Of course, this is Australia, where the world is upside down: maybe "this place is different"?



It will need to be, if the US post-Bubble experience is anything to go by. The relationship between mortgage debt acceleration and change in house prices has held up through the ups and the downs of the US market since 1986 (with a correlation of 0.78)—see Figure 7. The US experience since 2006 shows what is likely to happen here as the debt bubble that fed the housing bubble finally comes to an end.



Figure 7: Debt acceleration determines change in US house prices









The final retort to the argument that house prices will crash here as they have elsewhere is that there hasn't been a bubble here, so a crash can't happen. Chris acknowledges that house prices have risen faster than disposable income per household in Australia, but attributes that to rational rather than bubble factors:



By way of historical context, disposable income on a per household basis has averaged a healthy 5.8 per cent per annum over the last 10 years, and 4.9 per cent per annum over the past 18 years.







Yet for a range of reasons that I have explained many times before – including the once-off, 40 per cent plus reduction in nominal interest rates over the 1980 to 2011 period – historical house price appreciation has consistently outperformed disposable income growth.







For example, we estimate that between 1982 and 2011 median Australian house prices rose at a 7.7 per cent compound annual growth rate. ("Property's fine forecast", Business Spectator 25th August 2011)





Firstly, as noted earlier, a 40% fall in interest rates can't explain the 4.5-fold increase in the household debt to income ratio.

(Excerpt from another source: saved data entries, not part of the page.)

DFT results

According to rVV10, MgSnGe₂O₆ in R3 has a ΔHf of -1.83 eV/atom.

According to DFT-PBEsol, Ga₄BNP₄ in Cm has a frequency of the lowest Γ-point optical mode (negative values denote imaginary frequencies) of 82.84 1/cm.

At the rVV10 level, the point defect Nb_W (site 1 of 3) in TaW₃S₅Se₃ in P3m1 (substitution level 1/9) shows a substitution energy of -1.13 eV.

According to r2SCAN+D3(BJ), Sn3Se2S4 in Cm has a direction-averaged hole mass mh (harmonic mean) of 0.650 m_0 and a mixing energy relative to SnS₂ and SnSe₂ in the R3̄m structure of 7.940 meV/atom.

According to HSE06+D3(BJ), a freestanding sheet of TaSn₂Se₆ in C2/m (1-layer) has a work function of 5.32 eV.

According to HSEsol, HfPt₄S₂Se₈ in Cm has a calculated Eg^dir of 0.610 eV.

At the DFT-PBEsol level, Ba₂Ag₂S₂Se in C2/m shows an atomic volume of 27.2 Å3/atom.

At the DFT-PBEsol level, Cu₂HgSnS₂Te₂ in C2 (remark: doubtful: the average over energy may be far from the value at the Fermi level itself, and can even change the other way) shows a mean density of states in a window of roughly ±0.4 eV centred on EF of 0.142 states/eV per atom.

According to DFT-PBEsol, the point defect Sn_As in RuAsP in P2/m (substitution level 1/8) has a substitution energy of 1.64 eV.

At the DFT (LDA) level, the La₄Zn₂O(001) surface in I4/mmm (t_film = 7.3 Å) shows a mean density of states in a window of roughly ±0.2 eV centred on EF of 0.885 states/eV per atom.

At the PET-OMat-S+D3(BJ) (machine-learned potential) level, Mg₂Cd₃Se₂Te₃ in I4̄m2 shows a K0 of 42 GPa.

According to DFT-PBEsol, the point defect Pb_Sn in RaB₂SnO₆ in R3̄ (substitution level 1/7) (remark: doubtful: the cell isn't fully relaxed) has a substitution energy of 2.75 eV.

At the MEAM (force field) level, FeMn₂CoNi₈ in P3̄1m shows an elastic modulus C44 of 68.42 GPa, a maximum zone-centre vibrational frequency of the computational cell of 285.2 1/cm, an isotropic Poisson ratio (VRH) of 0.308, a longitudinal sound speed in the polycrystalline material of 5.765 km s⁻¹, an isotropic aggregate VS of 3.034 km s⁻¹ and a Debye temperature ΘD from the average sound velocity of 450.4 K.

According to hybrid DFT (HSE06), a thin film exposing the (101) face of Sc₃Ru₂Pt (approx. thickness: 12 Å, orientation: {310} (parent cubic basis), substitution: Fe for outermost Ru) has a mean density of states in a window of roughly ±0.2 eV centred on EF of 0.345 states/eV per atom, an electron spin polarization in an energy window around EF of 4.65 % and a largest local spin magnetic moment μ_spin of 3.303 Bohr magnetons.

According to DFT (LDA), RbKMgH₄ in I4mm (remark: doubtful) has a direction-averaged hole mass mh (harmonic mean) of 1.341 m_0.

According to DFT-PBEsol, the point defect Fe_Ni in Cu3Au-type Ni₃Sn (substitution level 1/24) has a mean density of states in a window of roughly ±0.4 eV centred on EF of 0.745 states/eV per atom, an electron spin polarization in an energy window around EF of -16.89 %, a total magnetic moment per cell of 3.199 Bohr magnetons and a largest local spin magnetic moment μ_spin of 2.403 Bohr magnetons.

At the DFT (r2SCAN) level, the (010) surface of Au2Sn2Sb in Cmc21 (18.8 Å film) shows a surface energy γ of 0.51 J m-2.

At the r2SCAN+SOC level, Y substituting for Pd in MoSi2-type Ti2Pd in I4/mmm (1 in 9) (remark: doubtful: it includes the strain energy of another functional's geometry) shows a substitution energy of 3.17 eV.

At the WC level, the AlVO₄(110) surface in Cmcm (t_film = 9.1 Å) shows an ionization potential of 7.79 eV.

At the r2SCAN+SOC level, the neutral point defect V_C (next to 1 Ta, 2 W and 3 Zr) in Zr₂TaWC₄ in P2/m (32-atom simulation cell) shows a mean density of states in a window of roughly ±0.4 eV centred on EF of 0.256 states/eV per atom.

According to vdW-DF2, Sr₂Pb₄I₅Br₇ in Pm (remark: doubtful: it includes the strain energy of another functional's geometry) has a mixing energy relative to SrPb₂Br₆ and SrPb₂I₆ in the R3̄m structure of 7.625 meV/atom.

According to DFT (r2SCAN), the neutral point defect V_Se (5-fold site) in RbKSe₅ in Cm (supercell size: 28 atoms, reference: pure elements) has an energy of formation of 0.43 eV.

According to DFT (r2SCAN), the SrCu₂As₂(100) surface in P4/nmm (t_film = 10.6 Å) has a work function of 3.93 eV.

At the optB86b-vdW+U+SOC level, V substituting for Hf in HfO2 in P42/nmc (25% V) shows a total magnetic moment per cell of 1 Bohr magnetons, a largest local spin magnetic moment μ_spin of 0.966 Bohr magnetons and a magnitude of the largest atomic orbital magnetic moment of 0.002 Bohr magnetons.

According to HSE06+D3, a freestanding sheet of Bi₂Sb₄S₃Te₆ in Cm (N = 2 layers) has an average nearest-neighbor distance ⟨dNN⟩ of 2.856 Å, a thickness excluding van der Waals radii of 17.67 Å and an average layer spacing d_avg of 10.21 Å.

At the DFT (r2SCAN) level, the (001) surface of Ti3MoRh in Cmcm (8.8 Å film) shows a surface energy γ of 2.24 J m-2.

At the hybrid DFT (HSE06) level, Ge substituting for Si (site 1 of 3) in HP2-SiS2 in P21/c (1 in 12) shows a calculated widest band gap in the vicinity of the Fermi level of 3.735 eV and a calculated gap between the highest occupied and lowest unoccupied levels of 3.735 eV.

According to r2SCAN+SOC, the ThSi2-type YSi₂(110) surface in I4₁/amd (t_film = 8.3 Å) has a work function of 3.85 eV. In experiments on YSi2 (phase not stated), the work function is 3.48 eV (thermionic emission).

According to PET-OMAD-S (machine-learned potential), WRh in P4/mmm has a frequency of the lowest Γ-point optical mode (negative values denote imaginary frequencies) of 136.4 1/cm.

At the DFT (LDA) level, a neutral Au interstitial in Ca2Pt3AuGe4 in P-4m2 (30-atom cell, from the pure elements) (remark: doubtful: it includes the strain energy of another functional's geometry) shows an energy of formation of 1.35 eV.

At the DFT (r2SCAN) level, the point defect Na_La in LaCuO₃ in R3̄c (substitution level 1/8) shows a mean density of states in a window of roughly ±0.4 eV centred on EF of 0.245 states/eV per atom.

According to DFT-PBEsol, the neutral point defect Cᵢ in La₂H₅ in I4₁/amd (28-atom simulation cell) has a mean density of states in a window of roughly ±0.4 eV centred on EF of 0.062 states/eV per atom.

Secondly, the argument that debt levels have risen because interest rates have fallen can't explain why debt levels were much lower in the 1960s when interest rates were also lower than today. If households responded rationally to the fall in rates by increasing debt levels in the 1990s, why didn't they respond rationally to the increase in rates during the 70s by reducing debt levels?



Mortgage debt almost doubled as a percentage of household disposable income from the mid-1970s till the early 1990s, even though interest rates (adjusted for inflation) increased from minus 4% to over 10% across that period. The debt ratio also increased from 75% to over 120% between 2001 and 2008, when real mortgage rates rose from 0.5% to 6.4% (see Figure 8).

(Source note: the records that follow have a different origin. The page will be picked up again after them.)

r2SCAN+D4 predicts that RbC (P-62m) has a computed band gap of 3.8 eV.
r²SCAN gives In5P2N2Sb (Cm) an average volume per atom of 23 Å^3/atom.
MACE-MPA-0 (machine-learned potential) gives Hf2V2N3 (Imm2) a formation energy from the elements of -1.2 eV atom⁻¹.
HSE predicts that LaAgOSe (P4/nmm) (+2% strain along [001], no Poisson relaxation) has a softest optical mode frequency at q = 0 (negative if unstable) of 39.20 1/cm.
r²SCAN predicts that Al5P2As2Bi (R3m) (under biaxial strain of -1.5% in the (0001) plane, other dimensions fixed) has a DOS near EF (about ±0.2 eV) of 0.068 states/eV per atom, an energy relative to the unstrained structure of 5.811 meV atom⁻¹ and a mean biaxial stress (tension positive) of -2.737 GPa.
vdW-DF-cx predicts that Ga2AlB2P5 (R3m) has a formation energy from the elements of -0.2 eV atom⁻¹.
PBEsol+D3(BJ) predicts that SrPb2Br5Cl (Cm) (remark: doubtful) has a hole effective mass (harmonic mean over directions) of 2.694 m₀.
r²SCAN gives GaInAsBi (P3m1) a formation energy from the elements of -0.2 eV atom⁻¹.
r²SCAN gives Mg2LuZn4 (I4/mmm) a formation energy from the elements of -0.2 eV atom⁻¹.
HSE gives SrMgCu2Si2 (P-3m1) a computed band gap of 0.0 eV.
SevenNet-l3i5 (machine-learned potential) gives ZrCuIn (P6_3mc) (remark: doubtful: it relaxed to a cell whose proportions differ from the given one's by over 8%; without LO-TO splitting) a maximum zone-center phonon frequency (no LO-TO splitting) of 218 1/cm.
r2SCAN+D3(BJ) gives CaAgSeBr (R-3m) an electron effective mass of 0.36 m₀.
r2SCAN+D3(BJ)-ATM gives HfTi2SiC4 (P3m1) (under biaxial strain of +1.6% in the (0001) plane, other dimensions fixed) (remark: without LO-TO splitting) a maximum zone-center phonon frequency (no LO-TO splitting) of 809 1/cm.
TASK gives Mg4ZnSe5 (R-3m) a hole effective mass (harmonic mean over directions) of 0.648 m₀.
r2SCAN+D3(BJ) predicts that CaAl2S4 (R-3m) has an electron effective mass of 0.30 m₀.
HSE06+D3(BJ) gives Sb2Te (P4/nmm) (remark: without LO-TO splitting) a maximum zone-center phonon frequency (no LO-TO splitting) of 151 1/cm. As measured, Sb2Te (P-3m1) has a highest zone-centre phonon of 162 cm⁻¹ (film, Raman at room temperature).
GGA-PBEsol gives VCu5 (Cmmm) (remark: not the ground state) a softest optical mode frequency at q = 0 (negative if unstable) of 154.8 1/cm.
r2SCAN0 predicts that MgTe (R3m) ((0001) plane strained biaxially by +0.5%) (remark: doubtful: the k-mesh, or the interpolation on it, may be too coarse) has a computed band gap of 4.2 eV. Measurements on unstrained MgTe (F-43m) find a band gap of 3.5 eV (quoted in the Experimental column of Table 1).
HSE gives WZr3Si3Ge (Pm) (lattice fixed to that of WTi3Si3Ge) a DOS near EF (about ±0.2 eV) of 0.379 states/eV per atom.
SevenNet-l3i5 (machine-learned potential) predicts that SrPdCd (P-6m2) has a c44 of 15.38 GPa, a Poisson's ratio (Voigt–Reuss–Hill average) of 0.351, a polycrystalline longitudinal elastic wave velocity vl of 2.948 km/s, a polycrystalline transverse sound velocity of 1.413 km/s and a θD^el of 158.2 K.
GGA-PBEsol predicts that Ti5Pb (Cmmm) has a softest optical mode frequency at q = 0 (negative if unstable) of 111.2 1/cm.
BLYP predicts that BaPtZn2Si (I4mm) has a formation energy from the elements of -0.6 eV atom⁻¹.
r2SCAN+rVV10 predicts that CaSnCl4 (C2/m) (remark: doubtful) has a hole effective mass (harmonic mean over directions) of 1.110 m₀.
GGA-PBEsol gives Fr2WOCl5 (I4mm) ((001) plane strained biaxially by +3%) a computed band gap of 0.0 eV.
HSE predicts that ε-FeSi ((001) plane strained biaxially by +3%) has a computed band gap of 1.4 eV. Experiment gives unstrained FeSi (ε, B20, P213) a band gap of 0.06 eV.
HSE predicts that KNaCu2Se2 (P-3m1) has an average volume per atom of 22 Å^3/atom.
PET-MAD-S 1.6 (machine-learned potential) gives Sc3PtZn3Si2 (P-62m) (remark: without LO-TO splitting) a maximum zone-center phonon frequency (no LO-TO splitting) of 313 1/cm.
MACE-MPA-0+D3(BJ) (machine-learned potential) gives Cs3TlIn2O6 (C2/m) an average volume per atom of 18 Å^3/atom.
GGA-PBEsol predicts that L12 Pt3Ga has a DOS near EF (about ±0.2 eV) of 0.624 states/eV per atom and a Fermi velocity averaged over the Fermi surface of 3.592 10⁵ m/s.
vdW-DF gives LuInP2O8 (I-4m2) a formation energy from the elements of -2.5 eV atom⁻¹.
PET-OMat-S+D3(BJ) (machine-learned potential) gives chalcopyrite ZnSnAs2 (I-42d) (uniaxial strain ∥ [001]: -0.8%) (remark: without LO-TO splitting) a maximum zone-center phonon frequency (no LO-TO splitting) of 242 1/cm.
GFN1-xTB (tight binding) gives Ru7Rh (P-6m2) an average volume per atom of 14 Å^3/atom.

Figure 8: Mortgage debt rose before real interest rates fell









Rather than changes in debt levels reflecting rational, equilibrium responses to changes in interest rates, the growth in mortgage debt was the fuel for a Ponzi Scheme that has propelled house prices far faster than incomes have risen.

Bubbles upon Bubbles



There have been 3 big bubbles in Australian housing in the last 50 years, all driven by accelerating levels of private debt: the late-60s to early 70s bubble focused on Sydney; the 1988 bubble when the 2nd incarnation of the First Home Vendors Scheme transferred speculation from the busted stock market into housing; and our current one since 1997, which has been driven by accelerating mortgage debt and government policy—by both Liberal and Labor—with the First Home Vendors Scheme being used to give the economy a sharp stimulus to avoid recession.

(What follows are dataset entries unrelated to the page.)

Calculated properties

Experimentally, Nb (Im-3m) has a mean surface energy of 2.1 J/m² (high temperature, printed temperature unit doubtful). At the ADP (force field) level, the (111) surface of Nb in Im-3m (3.8 Å film) shows a surface energy σ of 1.99 J/m².

According to rev-vdW-DF2, the (110) surface of zinc-blende BP in F-43m (16.0 Å film) (remark: doubtful: it includes the strain energy of another functional's geometry) has a surface energy σ of 2.23 J/m².

According to PET-OMat-S (machine-learned potential), the (010) face of AuCuSn₂ in Imm2 (15.7 Å thin film) has a surface energy σ of 0.87 J/m².

According to LAK, the (001) face of rock salt SrO (15.6 Å thin film) (remark: doubtful: it includes the strain energy of another functional's geometry) has a surface energy σ of 0.64 J/m².

According to revPBE, the (001) face of CrB-type CaSi (11.7 Å thin film) (remark: doubtful: it includes the strain energy of another functional's geometry) has a surface energy σ of 0.64 J/m².

According to PET-MAD-S 1.6 (machine-learned potential), the (110) face of Li₄NH in I4₁/a (5.1 Å thin film) has a surface energy σ of 0.90 J/m².

Experiment gives Si3N4 (phase not stated) a mean surface energy of 1.8 J/m² (clean powder surface). According to PET-OMAD-S (machine-learned potential), the (0001) face of beta-Si₃N₄ in P6₃/m (7.3 Å thin film) has a surface energy σ of 2.83 J/m².

At the PBEsol level, the (110) face of Heusler MnNi₂Sn (8.4 Å thin film) shows a surface energy σ of 1.48 J/m².

At the r2SCAN level, the (010) face of TaAsP in C2/m (10.0 Å thin film) shows a surface energy σ of 1.87 J/m².

According to PBEsol+D3, the (010) surface of Al2Se3 in Cc (13.4 Å film) (remark: doubtful: it includes the strain energy of another functional's geometry) has a surface energy σ of 0.59 J/m².

Measurements on Fe (bcc, Im-3m) find a mean surface energy of 2.1 J/m². According to PBEsol, the (111) face of bcc Fe in Im-3m (6.5 Å thin film) (remark: doubtful: it includes the strain energy of another functional's geometry) has a surface energy σ of 3.14 J/m².

According to SevenNet-0 (machine-learned potential), the (0001) face of Sr₃CrN₃ in P6₃/m (10.5 Å thin film) has a surface energy σ of 0.33 J/m².

According to PBE, the (010) face of Li₂AgCl₃ in Immm (7.9 Å thin film) (remark: doubtful: it includes the strain energy of another functional's geometry) has a surface energy σ of 0.16 J/m².

Experiment gives Cu (Fm-3m) a mean surface energy of 1.65 J/m². At the RPBE level, the (111) face of Cu (6.2 Å thin film) shows a surface energy σ of 1.47 J/m².

According to MACE-MPA-0 (machine-learned potential), the (001) face of rock salt ZrN in Fm-3m (13.8 Å thin film) has a surface energy σ of 1.40 J/m².

According to PBEsol, the (11-20) face of In₄AlP₃Sb₂ in R3m (6.4 Å thin film) has a surface energy σ of 0.60 J/m².

At the LAK level, the (100) face of Ag₃PS₄ in Pmn2₁ (11.3 Å thin film) (remark: doubtful: it includes the strain energy of another functional's geometry) shows a surface energy σ of 0.33 J/m².

At the PBEsol level, the (11-20) face of ScZnAlO₄ in R3m (4.9 Å thin film) shows a surface energy σ of 0.80 J/m².

According to PBEsol, the (100) surface of YNi2B2C in I4/mmm (7.0 Å film) has a surface energy σ of 2.46 J/m².

At the PBEsol level, the (110) face of thorite (ThSiO₄) (10.1 Å thin film) shows a surface energy σ of 1.16 J/m².

At the PBE level, the (001) face of scheelite-type YVO₄ (11.3 Å thin film) shows a surface energy σ of 0.61 J/m².

According to PW91, the (100) face of Zr₆CN₅ in C2/m (4.8 Å thin film) (remark: doubtful: it includes the strain energy of another functional's geometry) has a surface energy σ of 2.71 J/m².

At the PBEsol level, the (110) face of L10 FePt in P4/mmm (5.7 Å thin film) shows a surface energy σ of 2.54 J/m².

According to MACE-MPA-0 (machine-learned potential), the (11-20) face of CuPt-ordered InGaSb₂ (6.6 Å thin film) has a surface energy σ of 0.39 J/m².

At the SevenNet-0 (machine-learned potential) level, the (100) face of HfTiCSi in Pmn2₁ (9.1 Å thin film) shows a surface energy σ of 2.10 J/m².

According to PBE, the (001) face of C54-TiSi₂ (4.3 Å thin film) has a surface energy σ of 1.80 J/m².

At the PBEsol level, the (11-20) face of CoAl in P-6m2 (8.1 Å thin film) shows a surface energy σ of 2.21 J/m².

According to PBE, the (100) face of WCrSi₄ in Cmmm (4.5 Å thin film) (remark: doubtful) has a surface energy σ of 2.04 J/m².

At the PBE+D3(BJ) level, the (11-20) face of CdHgTe₂ in R3m (4.6 Å thin film) shows a surface energy σ of 0.36 J/m².

In the lab, Ni (Fm-3m) shows a mean surface energy of 2.28 J/m² (solid-vapor surface). According to MEAM (force field), the (110) face of Ni (13.5 Å thin film) has a surface energy σ of 2.18 J/m².

At the SCAN level, the (001) surface of rutile-type CaBr2 in P42/mnm (11.0 Å film) (remark: doubtful: it includes the strain energy of another functional's geometry) shows a surface energy σ of 0.39 J/m².

At the PBE level, the (11-20) face of HfTaSi₂ in R-3m (7.3 Å thin film) (remark: doubtful: it includes the strain energy of another functional's geometry) shows a surface energy σ of 1.79 J/m².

Figure 9: Bubbles upon bubbles in Australian housing









These bubbles have been built on each other only because the debt has continued to accelerate. But now that Australia has reached a mortgage debt to GDP ratio that exceeds the worst ever experienced in the USA (see Figure 10), the days of accelerating mortgage debt are over—and so are the days of prices rising faster than incomes.



Figure 10: Mortgage debt grew faster in Australia than in the USA









Even to simply eliminate the impact of the last bubble that began in 1997, prices would need to fall 40 percent (compared to incomes) from their current levels. Australia is now starting to experience the same process of debt deleveraging and falling house prices that America has been mired in for the last five years. The one saving grace we have is China—so long as China continues to grow and drive demand and prices for our raw materials. But as recent economic data has indicated, even China may not be enough to stop unemployment rising in Australia, now that Australia's debt driven love affair with house prices is on The Chopping Block.